I am a Senior Researcher in the Robot Learning Group of Microsoft Research, Redmond, and I am affiliated with the MSR Reinforcement Learning Group. I am a practical theoretician who is interested in developing foundations for designing principled algorithms that can tackle real-world challenges. My research studies structural properties in sequential decision making problems, especially in robotics, and aims to improve the learning efficiency of autonomous agents. My recent works focus on reinforcement learning and imitation learning from offline data. Previously, I worked on online learning, Gaussian processes, and integrated motion planning and control.
I received PhD in Robotics in 2020 from Georgia Tech, where I was advised by Byron Boots at Institute for Robotics and Intelligent Machines. During my PhD study, I interned at Microsoft Research AI, Redmond, in Summer 2019, working with Alekh Agarwal and Andrey Kolobov; at Nvidia Research, Seattle, in Summer 2018, working with Nathan Ratliff and Dieter Fox.

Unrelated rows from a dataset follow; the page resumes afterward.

SevenNet-l3i5 (machine-learned potential) gives Cd4HgSeTe4 (R3m, rhombohedral) (biaxially strained by +1.5% in the (0001) plane) a mean atomic volume of 35.8 Å³ per atom.
rVV10 gives Zr2TiS2Se4 (P3m1) (remark: without LO-TO splitting) a highest Γ-point phonon frequency of 311 1/cm.
DFT (PBEsol) gives B7P2As3Sb2 (R3m, rhombohedral) (biaxially strained by +2.4% in the (11-20) plane) a mean atomic volume of 14.7 Å³ per atom.
DFT (PBEsol) gives Bi2Sr2O7 (Imma, orthorhombic) (-2.4% axial strain in the [001] direction) a calculated minimum direct band gap of 0.635 eV.
rVV10 gives SO2 (Aea2, orthorhombic) (at 2 GPa) a calculated band gap Eg of 2.11 eV.
DFT-LDA gives Cu2B2STe3 (C2) a formation enthalpy of 0.03 eV/atom.
PBEsol+D3 predicts that TlNa2KCl4 (P2/m, monoclinic) has a mean atomic volume of 26.0 Å³ per atom.
rVV10 predicts that SiSSe (C2/m) (-3% biaxial strain in the (001) plane) has a calculated minimum direct band gap of 2.055 eV.
r²SCAN+D4 predicts that BiSb3O8 (C2, monoclinic) has a mean clamped-ion dielectric constant of 4.889 and an orientationally averaged refractive index in the long-wavelength limit of 2.211.
WC gives Nb2MoIn9 (Fmmm) a density of states within about 0.4 eV of the Fermi energy of 0.471 states/eV per atom, a spin polarisation in the vicinity of the Fermi level of 14.60 % and a max. atomic spin moment ms of 0.484 Bohr magnetons.
DFT (r2SCAN) predicts that SnGa4Sb2Se (I-42m, tetragonal) (remark: without LO-TO splitting) has a highest Γ-point phonon frequency of 234 1/cm.
DFT (PBEsol) predicts that ZrHfPb2O6 (P1, triclinic) (at 6 GPa) has a dilatation ΔV/V of -4.794 %.
DFT (PBEsol) gives AlRu7 (P-6m2, hexagonal) a 300 K lattice-scattering resistivity in the basal plane of 9.528 μΩ cm, a phonon-limited electrical resistivity ρc at 300 K of 26.17 μΩ cm, an electron-phonon interaction constant lambda of 0.436 and an electron mean free path (EMFP) at 300 K of 7.345 nm.
N12 gives Zn3HgSe2Te2 (P3m1, trigonal) (+3% axial strain in the [11-20] direction) a strain-induced change in total energy of 3.487 meV atom⁻¹ and a uniaxial tensile stress (negative in compression) of 1.495 GPa.
DFT-LDA gives Pb2Cs2O3 (R-3m, rhombohedral) a stiffness matrix element C13 of 6.44 GPa, a stiffness matrix element C33 of 48.93 GPa, a stiffness matrix element C44 of 8.87 GPa, a Poisson's ratio (Voigt–Reuss–Hill average) of 0.251, a longitudinal sound velocity vl (polycrystalline) of 2.675 km s⁻¹ and a polycrystalline shear wave velocity of 1.543 km s⁻¹.
HSE06+D3(BJ) gives I2BrF (C2/m) a calculated band gap Eg of 1.89 eV.
DFT (PBEsol) predicts that ZnMgSr (P4/nmm, tetragonal) has a stiffness matrix element C33 of 41.15 GPa, a stiffness matrix element C44 of 20.75 GPa, an intraband plasma frequency ωp (isotropic average) of 4.686 eV, an intraband plasma energy for polarisation parallel to the basal plane of 5.437 eV, a c-axis Drude plasma frequency of 2.599 eV and a direction-averaged ρλ of 14.03 10⁻¹⁶ Ω m².
r²SCAN+D3(BJ) gives AuSbS3 (Cmc21, orthorhombic) (remark: doubtful) an effective mass of electrons of 0.71 m₀.
PET-OMat-S (machine-learned potential) predicts that GaAlAu4Mg2Ca2 (C222, orthorhombic) (biaxially strained by -1.5% in the (010) plane) (remark: without LO-TO splitting) has a highest Γ-point phonon frequency of 305 1/cm.
DFT (r2SCAN) gives SrIn4Bi2 (C2/m) (on the lattice of BaIn4Bi2) (remark: without LO-TO splitting) a highest Γ-point phonon frequency of 120 1/cm.
DFT (PBEsol) gives Zn3TiSc2 (Cmmm, orthorhombic) a longitudinal sound velocity vl (polycrystalline) of 5.382 km s⁻¹, a polycrystalline shear wave velocity of 2.948 km s⁻¹ and a Debye temperature derived from elastic moduli of 381.5 K.
TASK gives ScHBrI (R3m) a hole effective mass mh* harmonically averaged over directions of 0.933 m₀.
DFT-LDA predicts that Hg2Mg4Te3S3 (P1, triclinic) (remark: doubtful: it includes the strain energy of another functional's geometry) has a formation enthalpy of -0.86 eV/atom.
hybrid DFT (HSE06) predicts that Ni2TaZr3 (Fmm2, orthorhombic) has a density of states within about 0.2 eV of the Fermi energy of 0.577 states/eV per atom.
SCAN+rVV10 gives CoTa2P (Amm2, orthorhombic) a calculated band gap Eg of 0.00 eV.
revM11 predicts that Zn2CdO3 (Cmc21, orthorhombic) has a calculated band gap Eg of 7.65 eV.
rev-vdW-DF2 gives K2PbBr4 (C2/m) (remark: doubtful: it relaxed to a cell whose proportions differ from the given one's by over 8%) a bulk modulus B0 of 13 GPa.
When unstrained HgS (F-43m) is measured, the volume is 25.05 Å³/atom (diffraction). DFT (r2SCAN) gives beta-HgS (F-43m, cubic) (+1% axial strain in the [001] direction) a mean atomic volume of 26.1 Å³ per atom.
DFT-LDA predicts that GaSeI (P21/m, monoclinic) has a mean atomic volume of 30.0 Å³ per atom.
MACE-MPA-0 (machine-learned potential) gives Lu2NBi (P4/nmm, tetragonal) a formation enthalpy of -1.30 eV/atom.
HSE06+D3(BJ) gives Ta4C2Se2TeS (Cm, monoclinic) a density of states within about 0.4 eV of the Fermi energy of 0.155 states/eV per atom and a ΔE_mix vs. P3m1 Ta2CSeTe and P3m1 Ta2CSeS of 5.805 meV atom⁻¹.
DFT (PBEsol) predicts that V3Ti (P4/mmm, tetragonal) (same cell size and shape as TiNb3) has a net spin moment of 0.40 μB/atom.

HfTaNbWC4 (Cm), under uniaxial strain of -0.5% in the [001] direction by HSE06 => volume 11.1 Å³/atom
LaCoGa2 (Cmcm) by PET-OMat-S (machine-learned potential) => shear modulus (Hill average) 19.38 GPa, Young's modulus (Hill average) 53.67 GPa, Poisson's ratio (Hill average) 0.385, longitudinal speed of sound in a polycrystal 3.830 km/s, transverse speed of sound in a polycrystal 1.657 km/s, elastic Debye temperature 205.9 K
La2FeScSe6 (Fm-3m), at 3 GPa by PBEsol => net magnetic moment 0.09 μB/atom
C8H16N2O8S2 (P-1), at 6 gigapascals by HSE06+D3 => longest distance from H to its first shell of neighbours 1.332 Å, change in volume -15.88 %
In2PbCl2Br2 (C2/m), +2.4% (001) biaxial strain by DD-r2SCANH => calculated band gap 2.84 eV
MoPd3Si5 (P3m1) by PET-OMat-S (machine-learned potential) => bulk modulus 129 GPa
CaAu4In2 (I4/mmm), -3% biaxial strain in the (100) plane by TASK => density of states within about 0.2 eV of the Fermi level 0.251 states/eV per atom
WCo3Si5 (I-4m2) by r2SCAN+rVV10 => density of states within about 0.2 eV of the Fermi level 0.261 states/eV per atom
Fe5Ni6Ga (C2/m) by MACE-MPA-0 (machine-learned potential) => shear modulus (Hill average) 81.50 GPa, Young's modulus (Hill average) 211.8 GPa, Poisson's ratio (Hill average) 0.299, longitudinal speed of sound in a polycrystal 5.823 km/s, transverse speed of sound in a polycrystal 3.115 km/s, elastic Debye temperature 458.2 K
In2Al2NAs3 (Pmm2), under uniaxial strain of +1% in the [001] direction by PBEsol => volume 21.6 Å³/atom
Co4Au (I4/m), non-spin-polarized by r2SCAN => density of states within about 0.4 eV of the Fermi level 2.168 states/eV per atom, energy relative to the ferromagnetic start 602.2 meV per Co atom
antimony(III) telluride (R-3c), under uniaxial strain of -1% in the [1-100] direction by SevenNet-l3i5 (machine-learned potential) => volume 41.0 Å³/atom; vs expt.: unstrained Sb2Te3 (R-3m): volume = 31.24 Å³/atom (diffraction)
Sr2Pd2Al (Fdd2), +2% (001) biaxial strain by LDA => calculated band gap 0.00 eV
Na2OsCl6 (R-3) by HSE06 => net magnetic moment 0.22 μB/atom
KZnSbBr2Cl4 (C2) by r2SCAN => volume 30.7 Å³/atom
MoNi7 (P-6m2) by HSE06 => lowest optical phonon at the zone centre (negative if imaginary) 79.12 cm⁻¹
SrMnF6 (P312) by PBEsol => bulk modulus 37 GPa
Heusler MnCo2Ge, ε_biax = +2% in the (111) plane, all other strains zero by rVV10 => net magnetic moment 1.25 μB/atom; vs expt.: unstrained MnCo2Ge (Fm-3m): saturation moment per atom = 1.28 μB
CsCrSb2S7 (C2), spins 120° spiral by PBEsol => calculated band gap 0.55 eV
CoTiCl6 (R-3) by r2SCAN => volume 21.5 Å³/atom
Al5N3PAs (R3m), at the lattice parameters of Ga5N3PAs by r2SCAN => mean distance to the nearest neighbour 2.043 Å, mean distance from the Al site to its first shell of neighbours 2.111 Å
stannite copper zinc silicon sulfide, -0.8% (110) biaxial strain by HSE06 => calculated smallest direct gap 2.535 eV, energy relative to the unstrained cell 1.053 meV/atom, mean in-plane stress, positive in tension -0.697 GPa; vs expt.: unstrained Cu2ZnSiS4 (wurtz-stannite, Pmn21): smallest direct gap = 3.48 eV (single crystal, E parallel to c, extrapolated to 0 K, piezoreflectance)
zinc tetraborate (Cmcm) by PBEsol => elastic Debye temperature 960.7 K
La2NiO4 (I4/mmm), +3% uniaxial strain along [001] by HSE06 (remark: not the ground state) => largest spin moment on one atom 1.719 μB; vs expt.: unstrained La2NiO4 (P42/ncm): ordered moment = 1.7 μB (for Ni, roughly)
TaWIrCo5 (Amm2) by r2SCAN => lattice constant a 4.144 Å, lattice constant b 5.207 Å, lattice constant c 8.938 Å, density 14.67 g/cm³, mean distance to the nearest neighbour 2.493 Å
Mg7Se5Te2 (R3m), [11-20] axis strained by +2%, remaining dimensions unchanged by r2SCAN => hole mass (harmonic mean over directions) 0.569 m_e, energy relative to the unstrained cell 2.466 meV/atom, uniaxial stress, positive in tension 1.409 GPa
GeZr3SnO10 (R3m), at the lattice parameters of HfZr3SnO10 by r2SCAN => mean distance to the nearest neighbour 2.153 Å, mean distance from the Ge site to its 8 nearest neighbours 2.115 Å
MnIn12 (Im-3), at 1 gigapascals by PET-OMat-S (machine-learned potential) => volume 25.4 Å³/atom
KAlO2 (Pbca), -1.6% biaxial strain in the (001) plane by HLE16 (remark: doubtful) => hole mass (harmonic mean over directions) 4.833 m_e
Cd2Be4Se3Te3 (P3m1) by rSCAN => hole mass (harmonic mean over directions) 0.404 m_e
Hf5Mn4Ru (P4/mmm) by HISS (remark: doubtful: it relaxed to a cell whose proportions differ from the given one's by over 8%) => net magnetic moment 0.83 μB/atom
CoAu7 (Fm-3m) by WC (remark: not the ground state) => density of states within about 0.2 eV of the Fermi level 0.901 states/eV per atom, spin polarisation near the Fermi level -62.79 %, largest spin moment on one atom 1.900 μB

Before Georgia Tech, I received from National Taiwan University (NTU) my M.S. in Mechanical Engineering in 2013, and double degrees of B.S. in Mechanical Engineering and B.S. in Electrical Engineering in 2011. During that period, I was advised by Han-Pang Huang, who directs NTU Robotics Laboratory, and my research included learning dynamical systems, force/impedance control, kernel methods, and approximation theory – with applications ranging from manipulator, grasping, exoskeleton, brain-computer interface, to humanoid.
I was fortunately awarded with Outstanding Paper Award, Runner-Up (ICML 2022), Best Paper Award (OptRL Workshop @ NeurIPS 2019), Best Student Paper & Best Systems Paper, Finalist (RSS 2019), Best Paper (AISTATS 2018), Best Systems Paper, Finalist (RSS 2018), NVIDIA Graduate Fellowship, and Google PhD Fellowship (declined).